Amazon plans ~$200 billion of CapEx in 2026 (about +50% vs prior year) to build AI infrastructure, sits on a $244 billion backlog (+40% YoY) and trades ~28x earnings (25x forward) with 92% of analysts rating it a buy (median PT $285, ~37% upside). Taiwan Semiconductor reported ~36% revenue growth to $122B in 2025, forecasts ~30% revenue growth in 2026, raised CAGR to 25% through 2029 with AI-accelerator revenue CAGR mid-to-high 50% through 2029; stock trades ~24x forward with 98% buy coverage (median PT $435, ~28% upside). Walmart is flagged as overvalued at ~43x trailing and 40x forward earnings, was downgraded by Erste and is down ~6% since the start of March, making Amazon and TSMC presented as preferable megacap options.

Analysis

The market is effectively re-pricing two different bets: optionality on AI-driven infrastructure (benefitting platform owners and foundry partners) versus defensive cash-flow stability associated with large consumer retailers. That re-pricing amplifies second-order winners — power, cooling, and packaging suppliers plus design-IP owners — while squeezing businesses that trade as yield proxies without clear secular growth linkage. For incumbents in the AI stack, the key margin lever is utilization and node mix rather than headline revenue; small shifts in capacity allocation or yield improvements cascade through gross margin and free cash flow, making foundries and accelerator designers highly convex to execution. Conversely, retailers with stretched multiples become vulnerable to even modest EPS downgrades because of their lower operational leverage to secular tech-driven margin expansion.
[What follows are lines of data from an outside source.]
W 1.533 2.67 9.277
W 0.001 5.355 9.34
W 4.632 2.674 9.379
W 7.736 2.677 9.421
W 10.839 2.677 9.421
W 13.944 2.674 9.379
W -3.085 5.351 9.378
W 3.086 5.351 9.377
W 6.187 5.357 9.416
W 9.288 5.358 9.43
W 12.388 5.357 9.416
W -4.64 8.038 9.419
W -1.547 8.04 9.4
W 1.548 8.04 9.399
W 4.641 8.038 9.419
W 7.738 8.041 9.429
W 10.837 8.041 9.429
W -6.191 10.726 9.42
W -3.095 10.722 9.419
W 0 10.722 9.417
W 3.095 10.722 9.419
W 6.192 10.726 9.419
W 9.288 10.727 9.416
W -7.741 13.415 9.379
W -4.644 13.404 9.401
W -1.548 13.403 9.418
W 1.549 13.403 9.418
W 4.644 13.404 9.401
W 7.742 13.415 9.378
W -3.096 16.084 9.402
W 0.001 16.083 9.421
W 3.097 16.084 9.402
S 3 1.78 10.92
S 15.576 1.78 10.92
S -1.495 4.387 10.918
S 1.496 4.387 10.918
S -7.782 15.274 10.919
S 7.783 15.274 10.919
S 6.162 1.784 10.982
S 9.288 1.784 11.001
S 12.414 1.784 10.982
S 4.617 4.452 10.971
S 7.73 4.462 11.003
S 10.845 4.462 11.003
S 13.958 4.452 10.971
S -3.08 7.122 10.98
S 0.001 7.116 10.958
S 3.081 7.122 10.98
S 6.184 7.141 11.002
S 9.288 7.147 11.009
S 12.392 7.141 11.002
S -4.642 9.828 11
S -1.546 9.818 10.993
S 1.547 9.818 10.993
S 4.643 9.828 11
S 7.741 9.838 11.002
S 10.834 9.838 11.002
S -6.205 12.534 10.981
S -3.103 12.514 10.994
S 0.001 12.509 10.999
S 3.104 12.514 10.994
S 6.206 12.534 10.981
S 9.288 12.539 10.971
S -4.67 15.205 10.96
S -1.556 15.194 10.995
S 1.557 15.194 10.995
S 4.671 15.205 10.96
W 0.002 1.791 11.312

A slab (S71W37, charge +2), relaxed in rev-vdW-DF2:
108
Lattice="18.6587 0 0 -9.3293 16.1589 0 0 0 19" pbc="T T F"
S -0.007 1.791 7.769
S -1.544 4.593 7.842
S -7.678 15.217 7.842
S 15.473 1.755 7.864
S 7.7 15.213 7.863
S 3.092 1.817 7.971
S 6.212 1.808 8.017
S 9.32 1.802 8.027
S 12.421 1.805 8.001
S 1.564 4.462 7.971
S 4.662 4.487 8.019
S 7.763 4.488 8.031
S 10.865 4.487 8.013
S 13.97 4.495 7.958
S -3.12 7.204 7.972
S 0.018 7.22 7.971
S 3.117 7.169 8.017
S 6.213 7.172 8.032
S 9.316 7.174 8.02
S 12.426 7.185 7.996
S -4.664 9.876 7.993
S -1.547 9.89 7.995
S 1.569 9.884 8.015
S 4.666 9.863 8.028
S 7.764 9.859 8.013
S 10.88 9.862 7.997
S -6.206 12.548 7.973
S 6.219 12.547 8.002
S 9.323 12.543 7.959
S -3.093 12.568 7.996
S 0.012 12.575 8.016
S 3.113 12.564 8.021
S 4.635 15.244 7.991
S -4.624 15.258 7.972
S -1.541 15.269 8.015
S 1.553 15.267 8.021
W 17.068 2.729 9.328
W 9.341 16.108 9.325
W 3.113 0.007 9.525
W 15.556 0.003 9.533
W 1.435 2.623 9.547
W -3.105 5.375 9.534
W 0.008 5.387 9.524
W 10.876 13.476 9.534
W 6.219 0.004 9.603
W 9.333 0.007 9.624
W 12.45 0.01 9.607
W 4.632 2.689 9.605
W 7.762 2.694 9.629
W 10.885 2.698 9.618
W 14.02 2.705 9.553
W 3.09 5.36 9.605
W 6.208 5.379 9.632
W 9.323 5.385 9.625
W 12.438 5.387 9.592
W -1.554 8.08 9.576
W 1.559 8.077 9.602
W 4.659 8.068 9.629
W 7.77 8.074 9.625
W 10.879 8.076 9.606
W 13.992 8.078 9.589
W -3.109 10.773 9.595
W 0.005 10.774 9.609
W 3.117 10.772 9.624
W 6.224 10.77 9.619
W 9.329 10.771 9.592
W 12.437 10.772 9.59
W -4.664 13.467 9.577
W -1.551 13.47 9.609
W 1.564 13.471 9.62
W 4.678 13.47 9.607
W 7.798 13.48 9.553
S -1.506 4.419 11.083
S -7.813 15.34 11.083
W -0.563 1.465 11.229
S 3.011 1.766 11.159
S 6.186 1.791 11.212
S 9.33 1.801 11.223
S 12.482 1.815 11.191
S 15.642 1.786 11.179
S 1.479 4.418 11.158
S 4.632 4.47 11.216
S 7.767 4.486 11.23
S 10.897 4.494 11.213
S 14.021 4.493 11.16
S -3.099 7.152 11.164
S -0.01 7.157 11.164
S 3.088 7.155 11.212
S 6.214 7.176 11.231
S 9.333 7.183 11.22
S 12.446 7.18 11.196
S -4.667 9.874 11.19
S -1.559 9.864 11.193
S 1.553 9.868 11.212
S 4.669 9.873 11.224
S 7.785 9.882 11.213
S 10.886 9.881 11.196
S -6.241 12.592 11.164
S -3.121 12.57 11.193
S 0.001 12.569 11.212
S 3.126 12.576 11.217
S 6.257 12.594 11.192
S 9.346 12.588 11.161
S -4.692 15.266 11.165
S -1.562 15.263 11.212
S 1.57 15.272 11.216
S 4.694 15.278 11.184
S 7.811 15.343 11.178

A slab (S71W37, charge +1, net moment 1 μB), relaxed in rev-vdW-DF2:
108
Lattice="18.6587 0 0 -9.3293 16.1589 0 0 0 19" pbc="T T F"
S -0.004 1.793 7.72
S 15.475 1.771 7.798
S -1.547 4.567 7.813
S -7.702 15.228 7.813
S 7.717 15.21 7.798
S 3.104 1.813 7.898
S 12.423 1.811 7.935
S 1.567 4.474 7.898
S 13.978 4.497 7.917
S -3.118 7.194 7.935
S 0.011 7.21 7.921
S -1.554 9.883 7.949
S 6.225 12.546 7.935
S -6.213 12.554 7.935
S -3.102 12.564 7.949
S 3.104 12.555 7.949
S 9.329 12.55 7.917
S 4.619 15.235 7.896
S -4.634 15.256 7.921
S 1.541 15.262 7.948
S 6.217 1.805 7.953
S 9.322 1.803 7.965
S 4.67 4.492 7.952
S 7.771 4.491 7.973
S 10.874 4.492 7.963
S 3.117 7.174 7.953
S 6.22 7.178 7.973
S 9.325 7.179 7.973
S 12.432 7.185 7.959
S -4.667 9.874 7.957
S 1.561 9.878 7.955
S 4.668 9.864 7.965
S 7.773 9.864 7.963
S 10.884 9.868 7.959
S 0.001 12.568 7.955
S -1.548 15.264 7.954
W 17.088 2.682 9.297
W 9.312 16.151 9.298
W 6.214 16.156 9.429
W 3.11 0.016 9.472
W 6.217 0.004 9.543
W 12.443 0.006 9.526
W 1.457 2.636 9.466
W 4.638 2.692 9.536
W 14.023 2.696 9.495
W -3.098 5.366 9.496
W 0.013 5.377 9.473
W 3.096 5.363 9.537
W 12.443 5.384 9.549
W -1.553 8.075 9.532
W 1.558 8.075 9.544
W 9.329 10.778 9.549
W -7.785 13.486 9.497
W -4.667 13.47 9.532
W 1.559 13.468 9.55
W 4.672 13.466 9.526
W 7.791 13.489 9.495
W 9.329 0.004 9.557
W 7.765 2.694 9.566
W 10.887 2.696 9.558
W 6.213 5.382 9.569
W 9.328 5.386 9.572
W -4.662 8.075 9.552
W 4.661 8.071 9.566
W 7.773 8.078 9.572
W 10.883 8.079 9.565
W -6.222 10.777 9.552
W -3.11 10.772 9.552
W 0.002 10.771 9.553
W 3.113 10.77 9.557
W 6.224 10.774 9.558
W -1.555 13.468 9.552
S -1.491 4.393 11.037
S -7.824 15.364 11.036
S 3.011 1.785 11.092
S 6.187 1.794 11.147
S 12.482 1.802 11.124
S 15.668 1.756 11.088
S 1.497 4.408 11.092
S 4.637 4.472 11.149
S 14.027 4.474 11.114
S -3.093 7.145 11.124
S -0.002 7.148 11.112
S 3.092 7.154 11.148
S -4.665 9.875 11.15
S -1.555 9.863 11.145
S -6.243 12.601 11.124
S -3.12 12.574 11.145
S 0.003 12.569 11.15
S 3.124 12.577 11.143
S 6.247 12.602 11.123
S 9.333 12.604 11.114
S -4.694 15.276 11.112
S 1.57 15.269 11.143
S 4.693 15.278 11.093
S 7.8 15.384 11.088
S 9.331 1.796 11.159
S 7.767 4.485 11.169
S 10.897 4.486 11.16
S 6.213 7.177 11.169
S 9.331 7.183 11.17
S 12.448 7.176 11.155
S 1.555 9.866 11.151
S 4.666 9.876 11.159
S 7.779 9.887 11.16
S 10.883 9.886 11.155
S -1.562 15.265 11.15
W -0.472 1.524 11.28

Au 6.891 6.071 0.063
O 5.197 2.997 2.084
O 8.586 2.999 2.087
O 6.893 5.936 2.085
Lu 3.446 1.989 3.034
Lu 10.337 1.989 3.034
Lu 6.892 7.956 3.033
O 6.889 3.978 4.063

One Au vacancy (Au15Lu16O32, charge -1), relaxed in r2SCAN:
63
Lattice="6.8924 -3.9793 -6.0742 0 7.9586 -6.0742 6.8924 3.9793 6.0742" pbc="T T T"
O 6.893 3.977 -10.085
Lu 5.216 3.01 -9.175
Lu 8.572 3.01 -9.173
Lu 6.894 5.915 -9.177
Lu 3.449 5.969 -9.108
O 6.893 1.967 -8.1
O 5.153 4.984 -8.101
O 8.634 4.984 -8.102
Au 5.157 -0.968 -6.076
Au 3.448 1.991 -6.078
Au 6.894 1.974 -6.076
Au 5.158 4.979 -6.077
Au 8.632 4.98 -6.077
O 5.161 -0.99 -4.053
O 8.629 -0.991 -4.052
O 1.723 4.964 -4.054
O 12.066 4.963 -4.055
O 3.455 7.968 -4.053
O 10.333 7.967 -4.055
O 3.445 1.988 -4.046
O 6.895 1.991 -4.046
O 10.345 1.988 -4.045
O 5.173 4.973 -4.048
O 8.616 4.973 -4.047
O 6.895 7.964 -4.047
Lu 5.168 0.99 -3.038
Lu 8.621 0.989 -3.037
Lu 0.003 3.979 -3.037
Lu 3.442 3.98 -3.04
Lu 6.894 3.979 -3.041
Lu 10.348 3.979 -3.038
Lu 5.168 6.97 -3.041
Lu 8.621 6.97 -3.04
Lu 3.449 9.949 -3.032
O 3.456 -0.004 -2.022
O 6.895 -0.009 -2.036
O 10.336 -0.003 -2.024
O 1.726 2.993 -2.024
O 5.174 2.987 -2.033
O 8.615 2.986 -2.033
O 12.066 2.992 -2.024
O 3.441 5.973 -2.036
O 6.894 5.966 -2.034
O 10.348 5.973 -2.036
O 5.168 8.95 -2.026
O 8.623 8.95 -2.026
Au 3.475 0.003 0
Au 6.892 -0.003 -0.004
Au 10.312 0.002 -0.002
Au 1.74 3.011 0
Au 5.155 2.977 -0.004
Au 8.633 2.977 -0.004
Au 3.446 5.968 -0.004
Au 6.894 5.987 -0.005
Au 5.161 8.924 -0.004
Au 8.627 8.928 -0.003
O 5.149 2.973 2.021
O 8.644 2.973 2.02
O 6.897 5.996 2.019
Lu 6.897 2.042 3.083
Lu 5.218 4.95 3.085
Lu 8.576 4.95 3.088
O 6.897 3.98 3.993

One interstitial O atom (Au16Lu16O33, charge -2), loosely relaxed in r2SCAN:
65
Lattice="6.8924 -3.9793 -6.0742 0 7.9586 -6.0742 6.8924 3.9793 6.0742" pbc="T T T"
O 6.515 3.768 -10.126
Lu 6.901 0.051 -9.116
Lu 3.494 5.952 -9.12
Lu 5.158 2.978 -8.733
O 7.006 1.997 -8.063
O 8.616 4.974 -8.133
O 5.23 5.07 -8.064
Au 8.617 -0.702 -6.084
Au 8.617 4.971 -6.138
Au 3.698 7.819 -6.079
Au 13.536 7.822 -6.08
Au 6.979 1.983 -6.024
Au 10.251 1.98 -6.025
Au 5.212 5.06 -6.025
Au 12.024 5.06 -6.027
Au 6.844 7.877 -6.025
Au 10.385 7.875 -6.027
O 5.16 -0.986 -4.109
O 8.617 -0.564 -4.056
O 1.723 4.962 -4.113
O 8.616 4.975 -4.106
O 3.826 7.747 -4.053
O 3.433 1.979 -4.005
O 6.949 1.958 -3.976
O 10.28 1.957 -3.976
O 5.174 5.044 -3.978
O 12.056 5.045 -3.979
O 6.838 7.917 -3.977
O 10.393 7.916 -3.979
Lu 7.023 -2.063 -3.394
Lu 1.725 7.112 -3.392
Lu 6.897 3.983 -3.132
Lu 10.336 3.982 -3.134
Lu 8.615 6.957 -3.129
Lu 5.204 0.961 -3.03
Lu 12.026 0.962 -3.03
Lu 3.438 4.027 -3.044
Lu 6.848 9.933 -3.047
Lu 1.724 0.996 -2.931
Lu 8.615 1.009 -2.663
Lu 5.182 6.955 -2.66
O 5.181 2.993 -2.072
O 12.052 2.993 -2.071
O 8.617 8.943 -2.074
O 6.844 -0.102 -1.99
O 10.385 -0.102 -1.991
O 3.474 -0.022 -2.027
O 1.723 3.024 -2.032
O 8.618 3.122 -1.977
O 7.012 5.9 -1.972
O 10.221 5.898 -1.977
O 3.335 5.972 -1.991
O 5.113 9.048 -1.992
Au 5.183 2.992 -0.053
Au 12.044 2.993 -0.052
Au 8.616 8.933 -0.056
Au 8.617 3.066 0.046
Au 10.275 5.925 0.046
Au 6.956 5.926 0.051
O 1.724 0.989 1.511
O 5.179 2.994 1.964
O 8.618 3.005 2.069
O 6.906 5.961 2.074
Lu 3.319 1.915 2.682
O 6.866 3.959 4.047

One interstitial O atom (Au16Lu16O33, charge -1, atomic moments summing to 0.9 μB), loosely relaxed in r2SCAN:
65
Lattice="6.8924 -3.9793 -6.0742 0 7.9586 -6.0742 6.8924 3.9793 6.0742" pbc="T T T"
O 6.548 3.778 -10.116
Lu 6.898 0.038 -9.121
Lu 3.482 5.95 -9.127
Lu 5.156 2.975 -8.739
O 8.614 4.969 -8.186
O 7.018 1.993 -8.066
O 5.233 5.076 -8.065
Au 8.609 4.974 -6.179
Au 3.693 7.807 -6.062
Au 13.542 7.804 -6.064
Au 8.618 -0.71 -6.04
Au 7.003 1.971 -6.028
Au 10.223 1.971 -6.03
Au 5.214 5.079 -6.029
Au 12.016 5.073 -6.031
Au 6.833 7.869 -6.026
Au 10.392 7.871 -6.027
O 5.149 -0.979 -4.112
O 1.724 4.944 -4.113
O 8.616 4.974 -4.14
O 8.618 -0.567 -4.034
O 3.424 1.973 -4.003
O 6.957 1.954 -3.982
O 10.273 1.954 -3.983
O 5.171 5.05 -3.984
O 12.061 5.05 -3.986
O 3.796 7.757 -4.041
O 6.828 7.912 -3.981
O 10.404 7.911 -3.982
Lu 6.983 -2.035 -3.367
Lu 1.725 7.067 -3.385
Lu 3.443 4.013 -3.05
Lu 6.902 3.986 -3.135
Lu 10.332 3.986 -3.138
Lu 8.617 6.952 -3.132
Lu 6.86 9.931 -3.054
Lu 5.199 0.971 -3.036
Lu 12.033 0.971 -3.036
Lu 1.725 0.992 -2.919
Lu 5.185 6.952 -2.663
Lu 8.615 1.024 -2.648
O 5.185 2.995 -2.073
O 12.048 2.996 -2.072
O 8.617 8.936 -2.076
O 6.839 -0.105 -1.99
O 10.39 -0.103 -1.99
O 3.481 -0.028 -2.009
O 1.725 3.027 -1.991
O 8.619 3.132 -1.976
O 7.012 5.9 -1.974
O 10.224 5.898 -1.979
O 3.324 5.968 -1.994
O 5.111 9.052 -1.994
Au 5.179 2.991 -0.056
Au 12.045 2.991 -0.056
Au 8.616 8.92 -0.058
Au 8.615 3.078 0.046
Au 6.959 5.925 0.05
Au 10.272 5.924 0.045
O 1.727 1.027 1.483
O 5.19 3 1.962
O 8.618 3.013 2.069
O 6.916 5.956 2.076
Lu 3.359 1.943 2.713
O 6.86 3.953 4.064

One interstitial Lu atom (Au16Lu17O32, charge +3), relaxed in r2SCAN:
65
Lattice="6.8924 -3.9793 -6.0742 0 7.9586 -6.0742 6.8924 3.9793 6.0742" pbc="T T T"
O 6.904 3.991 -10.207
Lu 8.581 2.981 -9.102
Lu 6.87 5.944 -9.091
Lu 3.397 5.919 -8.968
Lu 6.853 -0.038 -8.936
Lu 10.299 5.949 -8.771
O 6.777 2.073 -8.105
O 5.186 4.798 -8.107
O 8.511 4.916 -7.998
Au 8.593 0.307 -6.385
Au 4.508 7.177 -6.439
Au 3.505 2.016 -6.067
Au 6.695 2.149 -6.07
Au 5.185 4.672 -6.073
Au 8.551 4.94 -5.966
Au 5.105 -1.016 -5.941
Au 1.681 4.924 -5.949
O 8.698 -1.249 -4.206
O 3.263 8.169 -4.21

Relaxed structures from a DFT study of interstitial Cr in MgAl2O4 (Fd-3m)

They can include metastable forms and reference structures, such as a clean host or a free molecule. Learned potentials proposed many of the starting structures, and made any amorphous part.

A periodic cell (Al24CrMg12O48, charge +1, atomic moments summing to 4.1 μB), relaxed in r2SCAN:
85
Lattice="-8.0847 -4.0424 4.0424 -4.0424 4.0424 8.0847 -4.0424 8.0847 -4.0424" pbc="T T T"
Al -6.051 8.053 -2.056
Al -2.033 4.039 -1.999
Al -4.061 6.052 -1.991
O -5.981 6.172 -1.881
O -5.926 8.006 -0.151
O -10.037 3.93 -0.076
O -4.187 6.167 -0.084
Al -2.008 2.02 -0.008
Al -8.129 4.041 0.039
Al -6.095 6.049 0.021
O -3.914 1.916 0.108
O -6.219 4.153 0.124
O -8.037 5.959 0.132
Mg -6.223 9.97 0.315
Cr -7.864 8.355 0.588
Mg -7.092 1.008 1.018
Mg -11.139 5.044 1.03
O -3.935 0.112 1.893
O -10.241 1.898 1.949
O -8.016 4.15 1.939
O -6.231 5.951 1.926
O -2.12 1.919 1.997
Al -4.077 2.05 1.969
Al -6.095 4.051 2.019
O -8.197 -0.126 2.124
O -5.966 2.142 2.115
O -12.239 3.916 2.141
O -4.181 3.957 2.099
Al -8.144 6.014 2.129
Al -10.131 8.098 2.099
O -10.085 6.164 2.194
O -8.303 7.869 2.375
Mg -5.117 -1.068 2.93
Mg -9.14 3.043 3.048
Mg -5.119 7.099 3.025
O -8.189 -1.907 3.94
O -4.134 2.199 3.858
O -5.971 3.944 3.924
O -9.979 -0.118 3.957
Al -8.065 0.022 3.999
Al -6.082 2.045 4.026
Al -4.089 4.085 4.012
O -8.267 6.114 4.039
O -10.103 7.951 4.017
O -6.162 0.115 4.109
O -7.973 1.942 4.124
Al -12.13 4.004 4.058
Al -10.156 6.066 4.093
O -10.27 4.166 4.175
O -12.186 5.966 4.178
Al -8.132 8.053 4.152
O -6.209 8.176 4.207
O -8.014 9.972 4.209
Mg -11.128 1.014 5.039
Mg -7.074 5.038 5.084
Mg -11.163 9.109 5.108
O -7.919 0.193 5.875
O -6.166 1.932 5.938
O -3.947 4.157 5.931
Al -8.075 2.064 6.036
O -12.043 4.155 5.973
O -10.278 5.953 5.986
O -7.999 8.182 6.02
Al -10.138 4.041 6.085
Al -14.174 8.094 6.128
O -9.996 2.117 6.168
O -8.218 3.937 6.183
Al -12.142 6.068 6.156
O -14.046 6.198 6.225
O -5.953 6.169 6.182
O -12.272 7.987 6.221
Mg -8.951 -0.877 6.897
Mg -5.018 3.003 7.068
Mg -9.135 7.064 7.104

Near-term catalysts are concentrated: capacity announcements, multi-quarter backlog conversions, and large contract renewals; tail risks include an oversupply cycle in AI silicon or a sustained pullback in cloud infrastructure spending if enterprise adoption stalls. Time horizons matter — position for 6–24 months to capture capacity normalization and margin expansion, but use event-based stop discipline around quarterly guidance and large-capex updates.